New York Art Galleries: What to See Right Now

Heinrich, Will. The New York Times.

I was misled at first by the faces in Jackie Gendel’s oils. Half-finished female profiles, for the most part, they flicker like ghosts across a psychedelic shadow world of black and blood-red walls in the artist’s new show “Stained Glass Cliff” at Thomas Erben Gallery.

 

One 4-by-5-foot canvas — like all the others in the exhibition, it’s listed with the provisional title “tbt, ”or “to be titled” — is covered almost entirely with a network of tiny blue faces, as frothy and hollow as fish roe or ocean foam. Sitting over them are large, flat daubs of  translucent scarlet and opaque orange and green. In another work, it’s not faces but slim white figures being buffeted by a storm of lush black and purple strokes.

 

How women are portrayed and perceived, in both fashion and art, is clearly on this Brooklyn- based artist’s mind, and there’s a halo of not-quite-explicit art-historical references around each canvas.
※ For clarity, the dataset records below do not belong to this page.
Within r2SCAN meta-GGA, Mg8Pt4Pd2ZnCu [P2/m] is found to have a volume per atom of 16 Å^3/atom.
Ti$_{3}$Al$_{2}$Cu [P$\bar{3}$m1] was studied in r2SCAN meta-GGA, where its volume per atom equals 15 Å^3/atom.
Within BEEF-vdW, Nb$_{8}$Co$_{4}$SnSb$_{3}$ [Cm] is found to have a computed band gap of 0.0 eV.
V2MoGe2 [P4/mbm] (+1% biaxial strain in the (110) plane) was studied in vdW-DF3-opt1, where its near-Fermi-level density of states (DOS, window half-width ≈ 0.2 eV) equals 0.923 states/eV per atom.
Cd2ZnSe2Te [I-4m2] was studied in r2SCAN meta-GGA, where its Hill shear modulus equals 17.20 GPa, its isotropic Young's modulus in the Voigt–Reuss–Hill (VRH) scheme equals 46.42 GPa, its C11 equals 80.90 GPa, its C12 equals 28.89 GPa and its C13 equals 44.28 GPa.
Zr$_{3}$NbTi$_{2}$Ge$_{4}$ [Amm2] was studied in WC, where its near-Fermi-level density of states (DOS, window half-width ≈ 0.2 eV) equals 0.860 states/eV per atom.
Ir$_{7}$RhNi$_{2}$ [P3m1] (+3% uniaxial deformation along [0001]) was studied in HSE06 hybrid DFT, where its volume per atom equals 14 Å^3/atom.
Within HSE06 hybrid DFT, ZrPdGa [P6$_{3}$/mmc] is found to have a volume per atom of 17 Å^3/atom.
HfPtSSe3 [Pm] was studied in HSE06+D3, where its computed band gap equals 1.0 eV.
Within PET-OMAD-S (machine-learned potential), NaHSe [P2$_{1}$/m] (applied [001]–[010] shear of +2.25%) is found to have a strain energy of 0.086 meV per atom and a shearing stress of 0.054 GPa.
cubic NiP$_{2}$ was studied in SCAN, where its volume per atom equals 13 Å^3/atom. In experiments on NiP2 (C2/c), the volume is 14.59 Å³/atom (diffraction).
C6H10O6 [C2] (at 6 GPa) was studied in HSE06+D3, where its maximum first-shell H–neighbour separation r$_{max}$ equals 1.096 Å and its volumetric strain equals -17.22 %.
ScBi$_{3}$V$_{2}$O$_{9}$ [C2/m] was studied in MACE-MPA-0 (machine-learned potential) (remark: without LO-TO splitting), where its highest optical phonon frequency at Γ equals 638 cm-1.
Within r2SCAN+D3(BJ), C$_{24}$H$_{15}$F$_{6}$O$_{8}$PSe$_{8}$ [P$\bar{1}$] is found to have a formation energy from the elements of -0.4 eV per atom.
Within HSE06 hybrid DFT, AgAlSiS$_{4}$ [C2] is found to have a computed min. direct gap of 3.266 eV.
Within r2SCAN meta-GGA, InS [Pnnm] (applied [010]–[001] shear of +4.5%) is found to have a directionally averaged hole effective mass (harmonic mean) of 0.552 m₀, a strain energy of 2.889 meV per atom and a shearing stress of 0.831 GPa.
DFT results

Within r2SCAN+rVV10 with HSE06 band edges, AlInN2(100) [Pmc2_1] [wurtzite (11-20)] grown on AgCl(110) [Fm-3m], lattice match 3 is found to have a hole barrier from AlInN2 into AgCl of 0.800 eV and an electron barrier from AgCl into AlInN2 of 0.956 eV.

Within r2SCAN+rVV10 with HSE06 band edges, InPO4(010) [Cmcm] grown on Sr4P2O(110) [I4/mmm], lattice match 2 is found to have a hole barrier from InPO4 into Sr4P2O of -3.10 eV and an electron barrier from Sr4P2O into InPO4 of -0.481 eV.

Within r2SCAN+rVV10 with HSE06 band edges, LaCuO2(01-12) [R-3m] grown on InP(100) [F-43m] is found to have a hole barrier from LaCuO2 into InP of -1.49 eV and an electron barrier from InP into LaCuO2 of 0.944 eV.

Within r2SCAN+rVV10 with HSE06 band edges, RuAs2(101) [Pnnm] grown on Si(100) [Fd-3m] is found to have a hole barrier from RuAs2 into Si of -0.124 eV and an electron barrier from Si into RuAs2 of -0.242 eV.

Within r2SCAN+rVV10 with HSE06 band edges, SiC2N4(110) [Pn-3m] grown on SnO2(100) [P4_2/mnm], lattice match 3 is found to have a hole barrier from SiC2N4 into SnO2 of 1.06 eV and an electron barrier from SnO2 into SiC2N4 of 3.77 eV.

I4/m Ba2CaWO6(001) on P63/mmc CuAlO2(10-10) was studied in r2SCAN+rVV10 with HSE06 band edges, where its hole barrier from Ba2CaWO6 into CuAlO2 equals -1.38 eV and its electron barrier from CuAlO2 into Ba2CaWO6 equals -0.637 eV.

Within r2SCAN+rVV10 with HSE06 band edges, F-43m GaSb(110) on P3221 SiO2(01-11) is found to have a hole barrier from GaSb into SiO2 of 4.25 eV and an electron barrier from SiO2 into GaSb of -3.00 eV.

Within r2SCAN+rVV10 with HSE06 band edges, F-43m BeTe(100) on P4/nmm Ba2OTe(001) is found to have a hole barrier from BeTe into Ba2OTe of 1.33 eV and an electron barrier from Ba2OTe into BeTe of 1.29 eV.

Within r2SCAN+rVV10 with HSE06 band edges, BaO(100) [Fm-3m] grown on MoSe2(0001) [P6_3/mmc] is found to have a hole barrier from BaO into MoSe2 of 0.232 eV and an electron barrier from MoSe2 into BaO of 2.06 eV.

Ba3P4(110) [Fdd2] grown on ZnS(100) [F-43m] was studied in r2SCAN+rVV10 with HSE06 band edges, where its hole barrier from Ba3P4 into ZnS equals 1.18 eV and its electron barrier from ZnS into Ba3P4 equals -1.15 eV.

Within r2SCAN+rVV10 with HSE06 band edges, ZnS(110) [F-43m] grown on AlInN2(100) [Pmc2_1] [wurtzite (11-20)] is found to have a hole barrier from ZnS into AlInN2 of 0.101 eV and an electron barrier from AlInN2 into ZnS of 0.990 eV.

Within r2SCAN+rVV10 with HSE06 band edges, InF3(10-11) [R-3c] grown on GeSe(100) [Pnma] is found to have a hole barrier from InF3 into GeSe of -5.16 eV and an electron barrier from GeSe into InF3 of -0.0571 eV.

But what the faces are really doing, along with the daubs, the strokes and the intricate but soft-edged zigzag patterns that occasionally appear, is keeping your conscious attention engaged while Ms. Gendel’s indelible colors stream directly into your unconscious. There, despite the action on the surface, each canvas makes a strangely singular impression of crimson, yellow, or black — like a monochrome that’s been flayed.